▸ The problem
In the entries below, the lines from the one with "Mg(ClO2)2; C2/m; r2SCAN, of" through the one with "Within r²SCAN, under hydrostatic pressure, the" are to be copied exactly; both ends count.

▸ The data
First-principles data

LuSeF [#129] was studied in DD-r2SCANH with spin-orbit coupling, where its theoretical energy band gap equals 2.23 eV.
Te6BrCl2 [#8] was studied in r2SCAN+rVV10, where its D_calc equals 5.22 g/cm³, its decomposition energy (negative if stable) equals 18 meV/atom and its cohesion energy equals 2.40 eV per atom.
Within r2SCAN+rVV10, ZnCrO3 [#2] is found to have a net magnetization of 0.40 μB per atom.
TlCrCl3 [C2221] (transition: Néel) was studied in r2SCAN+U fit to orders, where its mean-field Néel temperature T_N from energy mapping equals 253 K, its Curie-Weiss temperature from energy mapping equals 193 K, its spin-wave bandwidth from exchange constants fitted to magnetic orderings equals 66 meV and its magnon velocity from energy mapping equals 4.9 km s⁻¹.
LaAlO3 [#74] was studied in DFT-PBE, where its atomic volume equals 11.2 Å^3/atom. As measured, LaAlO3 (Pm-3m) has a volume of 11.08 Å³/atom (diffraction).
Within DFT-r2SCAN, CeMg3Al3C3 [R-3m] is found to have a D_calc of 3.50 g/cm³, a decomposition energy (negative if stable) of 42 meV/atom, a cohesion energy of 4.48 eV per atom and a N(EF) of 0.27 per eV per atom.
Within DFT-HSE06, NaCuSe [F-43m] is found to have an atomic volume of 18.9 Å^3/atom. In the lab, NaCuSe (P4/nmm) shows a volume of 19.11 Å³/atom (diffraction).
Sr2TaO3N [Cmcm] was studied in HSE06 with spin-orbit coupling, where its ΔEg (smallest vertical gap minus band gap, HSE06 with SOC) equals 0.00 eV and its HSE06 energy gap without minus with spin-orbit interaction equals 0.01 eV.
Within DFT-r2SCAN, Mn4CrS5 [#36] is found to have an atomic volume of 21.2 Å^3/atom.
Within the learned potential PET-MAD, at its own relaxed structure and not DFT's, PbTc2O6 [#123] is found to have a volume of the structure optimised with an ML potential alone of 12.69 Å^3/atom, a formation energy (MLIP relaxation, no DFT) of -1.495 eV per atom and a ML-potential energy above competing phases at the potential's own optimised structure of 61 meV/atom.
Within DFT-PBEsol, Mn2P [#189] is found to have a maximum local moment m_max of 2.28 Bohr magnetons, a saturation magnetization of 0.29 T, a magnitude of the spin polarization at the Fermi level of 20 % and an energy of the lowest non-ferromagnetic order relative to the ferromagnetic state of -15 meV per magnetic atom. When it is measured, the ordered moment is 0.02 μB (hexagonal, for Mn, 4.2 K, Mn I site).
Within DFT-r2SCAN, Li3MnCu2 [Pmmn] is found to have a maximum local moment m_max of 3.94 Bohr magnetons, a saturation magnetization of 0.00 T, a magnitude of the spin polarization at the Fermi level of 0.0 % and an energy of the lowest non-ferromagnetic order relative to the ferromagnetic state of -24.9 meV per magnetic atom.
At the PET-OMat-S (machine-learned potential) level, AuCu5 (space group Pmmn, no. 59) (+1.5% uniaxial strain parallel to [001]) shows a mean atomic volume of 13 Å3/atom. Measurements on CaO2 (C11, I4/mmm) at ambient pressure find a = 3.54, c = 5.91 Å. Measurements on CaO2 (I4/mmm) at ambient pressure find a density of 3.23 g/cm³. According to DFT-HSE06, CaO2 (calcium peroxide) (space group I4/mmm, no. 139) (pressure: 12 GPa) has an a-axis length of 3.209 angstrom, a length of lattice vector c of 6.332 angstrom, a density of 3.672 g/cc, an average nearest-neighbor distance of 1.769 angstrom, a shortest Ca–neighbor distance in the first coordination shell of 2.384 angstrom and a maximum distance from Ca to its first-shell neighbors of 2.435 angstrom. According to DFT-HSE06, W2NiPt (space group Pmm2, no. 25) (pressure: 2 GPa) has a density of states N(E) averaged over approximately EF ± 0.2 eV of 0.466 states/eV per atom and an average band velocity magnitude at EF of 5.200 10⁵ m/s. According to DFT-r2SCAN, MgZnO2 (space group Cm, no. 8) (-0.8% equibiaxial strain in (001)) has a strain energy per atom of 0.934 meV per atom and a mean in-plane stress σ∥ (positive = tensile) of -1.517 GPa.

[PET-OMAD-S (machine-learned potential)] ZrPd2Cd in Fm-3m: compression modulus = 145 GPa
[PBEsol] NiCo2Pt in P4/mmm: compression modulus = 242 GPa
[PBEsol] RbKNaRhH6 in P3m1: compression modulus = 14 GPa
[PBEsol] Zr4IrCu in Cmmm: compression modulus = 143 GPa
[PET-MAD-S 1.6+D3(BJ) (machine-learned potential)] InGa3Se4Te2 in Cm: compression modulus = 30 GPa
[rVV10] TiZrTaS6 in P3m1: compression modulus = 43 GPa
[PBEsol] Ga3Al3As2Sb4 in P3m1: compression modulus = 56 GPa
[PBEsol] RbMg4P2Bi in R-3m: compression modulus = 36 GPa
[r²SCAN] MgS in F-43m: compression modulus = 61 GPa; vs experiment: MgS (Fm-3m): bulk modulus 78.9 GPa (powder, high-pressure equation of state)
[HSE06] MgTaPt2 in P4/mmm: compression modulus = 176 GPa
[PBEsol] Ca2CuAl3 in R-3m: compression modulus = 64 GPa
[PET-MAD-S 1.6 (machine-learned potential)] Sc2HfCu2 in P-3m1: compression modulus = 84 GPa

First-principles data

| Formula | Space group | Functional | Volume [Å³ per atom] |
|---|---|---|---|
| hexagonal hafnium diphosphide | P6/mmm, no. 191 | PBEsol | 16 |
| Pb4ZnSe2Te3 | R3m | GFN1-xTB (tight binding) | 28 |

At the r2SCAN meta-GGA level, tetragonal Bi₂Co₄FeMn₃ [I4/mmm] shows a density of 9.37 g/cm^3, an energy above the lowest-energy combination of other phases of 115 meV/atom, a cohesive energy of 3.83 eV per atom and a density of states at the Fermi level of 0.41 per eV per atom.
Calculated properties

Compound; Symmetry; Theory; Birefringence; Optical refractive index
Mg(ClO2)2; C2/m; r2SCAN, of the electrons alone; 0.345; 1.681
PbBrCl3; P21/c; r2SCAN, of the electrons alone, at long wavelengths; 0.588; 2.124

Simulation summary

Within r²SCAN, under hydrostatic pressure, the tantalum manganese silicide TaMnSi in P$\bar{6}$2m, hexagonal is found to have a B (hydrostatic compression) of 170 GPa.
Within r²SCAN, under hydrostatic pressure, rubidium tetrafluoroaluminate in P4/mbm, tetragonal is found to have a B (hydrostatic compression) of 52 GPa.
the cesium scandium bromide Cs$_{3}$ScBr$_{6}$ in Fm$\bar{3}$m, cubic was studied in r²SCAN+rVV10, under hydrostatic pressure, where its B (hydrostatic compression) equals 16 GPa.
Ag$_{2}$AuSbTe$_{3}$ in Cc, monoclinic was studied in r²SCAN+rVV10, under hydrostatic pressure, where its B (hydrostatic compression) equals 34 GPa.
the lead lutetium copper sulfide PbLuCuS$_{3}$ in Cmcm, orthorhombic was studied in r²SCAN+rVV10, under hydrostatic pressure, where its B (hydrostatic compression) equals 68 GPa.
Within r²SCAN+rVV10, under hydrostatic pressure, KSc2PS2 in R-3m is found to have a B (hydrostatic compression) of 66 GPa.
Within r²SCAN+rVV10, under hydrostatic pressure, rhombohedral bismuth triselenide in R$\bar{3}$m, rhombohedral is found to have a B (hydrostatic compression) of 31 GPa.
Tl$_{2}$C$_{15}$F$_{2}$ in P1, triclinic was studied in r²SCAN+rVV10, under hydrostatic pressure, where its B (hydrostatic compression) equals 27 GPa.
MgCoNi intermetallic in Imma, orthorhombic was studied in r²SCAN, under hydrostatic pressure, where its B (hydrostatic compression) equals 127 GPa.
the lithium calcium silver carbide LiCaAgC$_{4}$ in P1, triclinic was studied in r²SCAN, under hydrostatic pressure, where its B (hydrostatic compression) equals 27 GPa.
Within r²SCAN+rVV10, under hydrostatic pressure, CdI2-type MgI2 in P-3m1 is found to have a B (hydrostatic compression) of 16 GPa.
the barium yttrium bismuth oxide Ba$_{2}$YBiO$_{6}$ in R$\bar{3}$, rhombohedral was studied in r²SCAN, under hydrostatic pressure, where its B (hydrostatic compression) equals 127 GPa.
Within r²SCAN, under hydrostatic pressure, WB3P5 in P63mc is found to have a B (hydrostatic compression) of 163 GPa.
Within r²SCAN, under hydrostatic pressure, Ba4NBr4F in I222 is found to have a B (hydrostatic compression) of 25 GPa.
Within r²SCAN+rVV10, under hydrostatic pressure, the gadolinium iron carbide GdFeC$_{2}$ in Amm2, orthorhombic is found to have a B (hydrostatic compression) of 148 GPa.
Within r²SCAN+rVV10, under hydrostatic pressure, Li2AgVO4 in I-42m is found to have a B (hydrostatic compression) of 66 GPa.
Cr$_{3}$Si$_{11}$O$_{16}$Se$_{9}$ in P$\bar{3}$m1, trigonal was studied in r²SCAN+rVV10, under hydrostatic pressure, where its B (hydrostatic compression) equals 29 GPa.
Within r²SCAN, under hydrostatic pressure, calcium titanosilicate in C2/c, monoclinic is found to have a B (hydrostatic compression) of 132 GPa.
Within r²SCAN, under hydrostatic pressure, MgZn3Se4 in P-43m is found to have a B (hydrostatic compression) of 61 GPa.
Pt$_{4}$Se$_{3}$Cl$_{2}$ in C2/c, monoclinic was studied in r²SCAN+rVV10, under hydrostatic pressure, where its B (hydrostatic compression) equals 47 GPa.
Within r²SCAN+rVV10, under hydrostatic pressure, the potassium silver oxide KAgO$_{2}$ in Cmcm, orthorhombic is found to have a B (hydrostatic compression) of 22 GPa.
the lithium thallium bromide Li$_{3}$Tl$_{3}$Br$_{10}$ in P$\bar{1}$, triclinic was studied in r²SCAN+rVV10, under hydrostatic pressure, where its B (hydrostatic compression) equals 19 GPa.
RbCaBi in P4/nmm was studied in r²SCAN+rVV10, under hydrostatic pressure, where its B (hydrostatic compression) equals 19 GPa.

We ran GGA-PBE on scandium tantalate (ScTaO4) in P-4m2 and found that its hole mass (harmonic mean over directions) is 1.264 m_e.

When a two-dimensional (2D) nanosheet of ordered Sb2Se1.5Te1.5 is calculated with r2SCAN meta-GGA (remark: doubtful), the hole mass (harmonic mean over directions) is 1.012 m_e.

When the potassium yttrium tin oxide KYSn2O6 in Amm2 (at 7.5 GPa) is calculated with r2SCAN meta-GGA, the hole mass (harmonic mean over directions) is 1.547 m_e.

We ran WC on SnGe3Se8 in P-4 and found that its hole mass (harmonic mean over directions) is 0.374 m_e.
Crystal  Symmetry  Theory  Energy relative to the P1 structure [meV/atom]
fluorite-type SiO2  Fm-3m  PET-MAD-S 1.6+D3(BJ) (machine-learned potential)  1236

▸ Solved exercise
Mg(ClO2)2; C2/m; r2SCAN, of the electrons alone; 0.345; 1.681
PbBrCl3; P21/c; r2SCAN, of the electrons alone, at long wavelengths; 0.588; 2.124

Simulation summary

Within r²SCAN, under hydrostatic pressure, the tantalum manganese silicide TaMnSi in P$\bar{6}$2m, hexagonal is found to have a B (hydrostatic compression) of 170 GPa.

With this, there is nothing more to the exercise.